» **EXERCISE PROMPT**:
According to the text on singing below, with how much steam did the engineer say he could run his Corliss engine?

» **SOURCE TEXT**:
What does the teacher mean when he tells the pupil to place the tone in the head? He doubtless means that the student shall call into use the upper resonator. If one holds a vibrating tuning-fork before a resonating tube, does he direct the vibrations into that resonating cavity? No. Neither is it necessary to try to drive the voice into the cavities of the head. Such instructions are of doubtful value. They are almost sure to result in a hard unsympathetic tone. They increase rather than diminish the resistance. The only possible way to place the tone in the head is to let it go there. This will always occur when the resistance is destroyed and the channel is free.

In numerous instances the resistance in the vocal cords is so great that it is impossible to sing softly, or with half voice. It requires so much breath pressure to start the vibration, that is, to overcome the resistance, that when it does start it is with full voice. In a majority of male voices the upper tone must be taken either with full chest voice or with falsetto. There is no mezza voce. This condition is abnormal and is responsible for the "red in the face" brand of voice production so often heard.

Of this we may be sure, that no one can sing a good full tone unless he can sing a good mezza voce. When the mechanism is sufficiently free from resistance that a good pianissimo can be sung then the conditions are right to begin to build toward a forte.

Further, when the mechanism is entirely free from resistance there is no conscious effort required to produce tone. The singer has the feeling of letting himself sing rather than of making himself sing.

The engineer of a great pumping station once told me that his mammoth Corliss engine was so perfectly balanced that he could run it with ten pounds of steam. When the voice is free, and resting on the breath as it were, it seems to sing itself.

» **DATA SECTION**:
Q: What does ML-r²SCAN give for BiPdV₃ (C2/m)?
A: The lowest plasma frequency is 1.3 eV.

Q: What does ML-r²SCAN+rVV10 give for rhombohedral NiS (11-20)/orthorhombic BaTiO₃ (100)?
A: The interface dipole is 0.7 eV.

Q: What does ML-DD-r²SCANH with spin-orbit coupling give for WSrBa₂O₆ (P2₁/c)?
A: The excess of the least direct gap over the band gap by DD-r2SCANH is 0.06 eV.

Task: estimate the ML-r²SCAN result for CoWCaP₂ (I-4m2).
Answer: elastic constant (C66) 87 GPa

Approximate values from a learned model for materials that may not exist (not first-principles results).

When Al2 Ga3 Sb1 (Cmcm, no. 63) is calculated with ML-r2SCAN, the R at λ = 650 nm is 84 %. When Al4 Ba1 Ge2 O1 (R-3m, no. 166) is calculated with ML-r2SCAN, the R at λ = 650 nm is 46 %. We ran ML-r2SCAN on Ta2Pd9Au (P4/mmm) and found that its R at λ = 650 nm is 63 %. We ran ML-r2SCAN on La2 Sb1 (I4/mmm, no. 139) and found that its R at λ = 650 nm is 45 %.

Estimates, from a fitted model

Columns: ML-estimated lattice constant c [angstroms]; ML-estimated bulk modulus K [GPa]; ML-estimated volume per atom V₀ [Å³/atom]
InCuTeS [P4/nmm] is 11.38 53 25.0
TmCaAsO [R-3m, no. 166] is 21.02 80 19.52
Sr2Co2OS2F2 [I4/mmm] is 19.33 70 15.99
Mn2Lu [P6_3/mmc, no. 194] is 7.63 90 16.78
Ba4Ge3Se9Br2 [P63] is 11.02 28 31.2
SrAsSe2F [P4/nmm, no. 129] is 11.98 36 23.2
MgYPO [P4/nmm, no. 129] is 15.83 100 17.07
Mn3O2 [R-3, no. 148] is 9.44 120 11.72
# Values estimated by a neural network (not calculations)

compound	symmetry	case	functional	remark	result
Na3PO3Se	R3c	(11-20) surface	ML-r2SCAN	-	VBM depth below vacuum 4.35 eV
junction between BaxPb1−xHfO3 (x = 0.5) and AgSbO3 grown on PbSnO3(001)	-	-	an ML model of a dielectric-dependent hybrid with spin–orbit coupling	this method failed a lab check	CBO (AgSbO3 relative to Ba0.5Pb0.5HfO3) -3.11 eV
Fe(110) on Si-ended La2SiO5(010) (X1 oxyorthosilicate structure)	-	-	ML-r2SCAN+rVV10 with HSE06 band edges	-	Ec − EF at the interface 2.02 eV
BaClF5	P-1	-	ML-PBE0	-	high-frequency dielectric constant 2.28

# Properties predicted by machine learning for real and hypothetical materials (not calculations)

Crystal & Symmetry & Theory & Conduction spin splitting [meV] \\
\hline
Zn$_{5}$OSe$_{4}$ & I$\bar{4}$m2 & ML-r²SCAN with spin–orbit coupling & 0.0 \\
C$_{20}$H$_{17}$NO$_{2}$ & P1 & ML-r²SCAN with spin–orbit coupling & 0.0 \\
K$_{2}$BaP$_{2}$O$_{6}$ & R$\bar{3}$m & ML-r²SCAN with spin–orbit coupling & 0.0 \\
Fr$_{4}$U$_{4}$Nb$_{9}$N$_{3}$O$_{44}$ & Pm & ML-r²SCAN with spin–orbit coupling & 2.1 \\
Sr$_{2}$Nb$_{3}$Ag$_{2}$F$_{17}$ & Cmm2 & ML-r²SCAN with spin–orbit coupling & 0.1 \\
CuLi$_{4}$F$_{6}$ & P1 & ML-r²SCAN with spin–orbit coupling & 0.2 \\
Cs3KEu4Mo8O32 & F222 & ML-r²SCAN with spin–orbit coupling & 0.2 \\
Ba3As2 & I-42d & ML-r²SCAN with spin–orbit coupling & 0.0 \\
Estimates, from a fitted model

In the case of Hg0.99Mg0.01Al2S4, the room-temperature ML-estimated electron effective mass is 0.257 m₀.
* U$_2$Nb$_7$CuNi$_2$ (I4/mmm): ML-DFT-r2SCAN reflectance at 650 nm 65 %
* Ti$_4$CrC$_5$ (R$\bar{3}$m): ML-DFT-r2SCAN reflectance at 650 nm 48 %
* Rb$_{15}$Pd$_4$ (I$\bar{4}$3d): ML-DFT-r2SCAN reflectance at 650 nm 45 %
* Zr2Ta3Si4 (Pnma): ML-DFT-r2SCAN reflectance at 650 nm 52 %
* Mg$_3$ZnAl (C2/m): ML-DFT-r2SCAN reflectance at 650 nm 81 %
* In$_2$Ag$_2$Ge$_4$Sb$_2$Au$_5$ (I4mm): ML-DFT-r2SCAN reflectance at 650 nm 71 %
* La$_3$BiBr$_3$ (I4$_1$32): ML-r2SCAN+rVV10 reflectance at 650 nm 20 %
* Ba$_2$MgAuSb$_2$ (P$\bar{6}$m2): ML-r2SCAN+rVV10 reflectance at 650 nm 39 %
Neural-network predictions for real and hypothetical materials (not calculations)

When Bi(SH)S in #62 is calculated with ML-r2SCAN+rVV10, the effective hole mass for density of states calculations is 1.6 mₑ.
When AlMoO₄ in #30 is calculated with ML-r2SCAN+U and HSE06, the max. thickness-mode k² is 1.9 %.
We ran ML-r2SCAN+rVV10 on non-crystalline Sb₂₂Zn₂₉Se₄₉ (remark: a learned potential made the glass) and found that its mean coordination number ⟨r⟩ is 3.
When BaCaZnP₂ in #4 is calculated with ML-r2SCAN shifted to the HSE06 gap, the double refraction for 589 nm light is 0.16.
When C₇H₆FeNBi₃ in #2 is calculated with ML-r2SCAN+rVV10 shifted to the HSE06 gap, the index of refraction at 589 nm is 3.0.
When Ba₂MgZn₄In₃ in #115 is calculated with ML-r²SCAN, the imaginary part of the dielectric constant due to interband transitions at 0.5 eV is 56.
When Zn15As2Se6S12 in P31m is calculated with ML-r2SCAN+rVV10 and r2SCAN, the max. longitudinal piezo voltage constant g is 34 mV m/N.
We ran ML-r2SCAN+rVV10 on non-crystalline As₁₃Se₆₇Te₂₀ (remark: a learned potential made the glass) and found that its mean coordination number ⟨r⟩ is 2.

# Approximate values from a learned model for known or invented materials

La3BiO6 (P21/c)
functional: ML-r²SCAN
hole effective mass m_p*: 1.79 m_0

K2ZnSn2Se6 (P4/ncc)
functional: ML-r²SCAN+rVV10
hole effective mass m_p*: 1.42 m_0

Mg4Cu6B6Se5S11 (C2)
functional: ML-r²SCAN
hole effective mass m_p*: 1.63 m_0

HgIrF6 (P-1)
functional: ML-r²SCAN
hole effective mass m_p*: 6.9 m_0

# Estimates from a network trained on simulations for materials that may not exist (not calculations)

LaZnSbS [P4/nmm, tetragonal], V(Zn)⁰ center, Zn-rich conditions | ML-r2SCAN meta-GGA | unrelaxed formation energy: 0.9 eV
YCuSi₂ [P4/nmm, tetragonal], V(Cu)⁰ center, Cu-rich conditions | ML-r2SCAN meta-GGA | unrelaxed formation energy: 1.3 eV
Ti2GaC [P63/mmc], neutral C vacancy, C-rich | ML-r2SCAN meta-GGA | unrelaxed formation energy: 3.7 eV
MgNiS₂ [P4/nmm, tetragonal], V(Ni)⁰ center, Ni-rich conditions | ML-r2SCAN meta-GGA | unrelaxed formation energy: 1.6 eV
HfPd₁₄Zn [P4/mmm, tetragonal], V(Zn)⁰ center, Zn-rich conditions | ML-r2SCAN meta-GGA | unrelaxed formation energy: 2.7 eV
ZrTi₂Nb [Fm3̄m, cubic], V(Zr)⁰ center, Zr-rich conditions | ML-r2SCAN meta-GGA | unrelaxed formation energy: 2.7 eV
Fe₅Co₁₃Ni₅B₆ [Fm3̄m, cubic], V(B)⁰ center, B-rich conditions | ML-r2SCAN meta-GGA | unrelaxed formation energy: 1.8 eV
AlMn₂SiN [Cmcm, orthorhombic], V(Si)⁰ center, Si-rich conditions | ML-r2SCAN meta-GGA | unrelaxed formation energy: 1.8 eV
Mg2CrIr5B2 [P4/mbm], neutral Cr vacancy, Cr-rich | ML-r2SCAN meta-GGA | unrelaxed formation energy: 2.4 eV
SmReBi₂O₈ [P2₁/c, monoclinic], V(O)⁰ center, O-rich conditions | ML-r2SCAN meta-GGA | unrelaxed formation energy: 3.8 eV
Y6Ag5Au [Cmmm], neutral Au vacancy, Au-rich | ML-r2SCAN meta-GGA | unrelaxed formation energy: 2.4 eV
CaIn₂F₆ [C2/c, monoclinic], V(F)⁰ center, F-rich conditions | ML-r2SCAN meta-GGA | unrelaxed formation energy: 5 eV
Fe₅SiB₂ [I4/mcm, tetragonal], V(B)⁰ center, B-rich conditions | ML-r2SCAN meta-GGA | unrelaxed formation energy: 1.4 eV
Co₂Ge₃ [P4̄c2, tetragonal], V(Co)⁰ center, Co-rich conditions | ML-r2SCAN meta-GGA | unrelaxed formation energy: 1.5 eV
NdYSi [I4/mmm, tetragonal], V(Nd)⁰ center, Nd-rich conditions | ML-r2SCAN meta-GGA | unrelaxed formation energy: 3.4 eV
Pb₂TiO₄ [I4/mmm, tetragonal], V(O)⁰ center, O-rich conditions | ML-r2SCAN meta-GGA | unrelaxed formation energy: 4.9 eV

| Formula | Space group | System | Method | Remark | Result |
|---|---|---|---|---|---|
| La2Mg4NiAu | Amm2 | - | ML-r²SCAN | - | elastic constant C13 33 GPa |
| Al2Pd5Ni | P-3m1 | - | ML-r²SCAN | - | ħω_p,min 3.1 eV |
| SrCa2SbP | P4mm | - | ML-r²SCAN+rVV10 | - | predicted Eg (with SOC) 1.7 eV |
| LaSnO3 | Pnma | - | ML-r²SCAN+U shifted to the HSE06 gap | - | ideal PCE at 0.5 μm absorber thickness (direct transitions only) 6 % |
| RbCuZrO2S | Cmcm | - | ML-r²SCAN shifted to the HSE06 gap | - | coefficient of direct absorption for 589 nm light 0 per μm |
| La2NiBi6 | P-4m2 | - | ML-r²SCAN | - | N(EF) 0.49 per eV per atom |
| ordered Sn0.5Ge0.5O2 | Cmmm | point defect F_O, at the chemical potential limit most favorable to the defect | ML-r²SCAN with HSE06 band edges | further charges may be stable | defect formation energy at the valence band maximum (q = +1) -2.4 eV |
| BaGa2Te4 | I422 | - | ML-r²SCAN+rVV10 shifted to the HSE06 gap | - | threshold energy for direct absorption of 1 per micrometer 2.4 eV |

crystal	symmetry	functional	bulk over shear modulus
orthorhombic antiperovskite Ca₃GeO	Pnma, orthorhombic	ML-r2SCAN+rVV10	1.29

» **PROBLEM SOLUTION**:
He said he could run it with ten pounds of steam.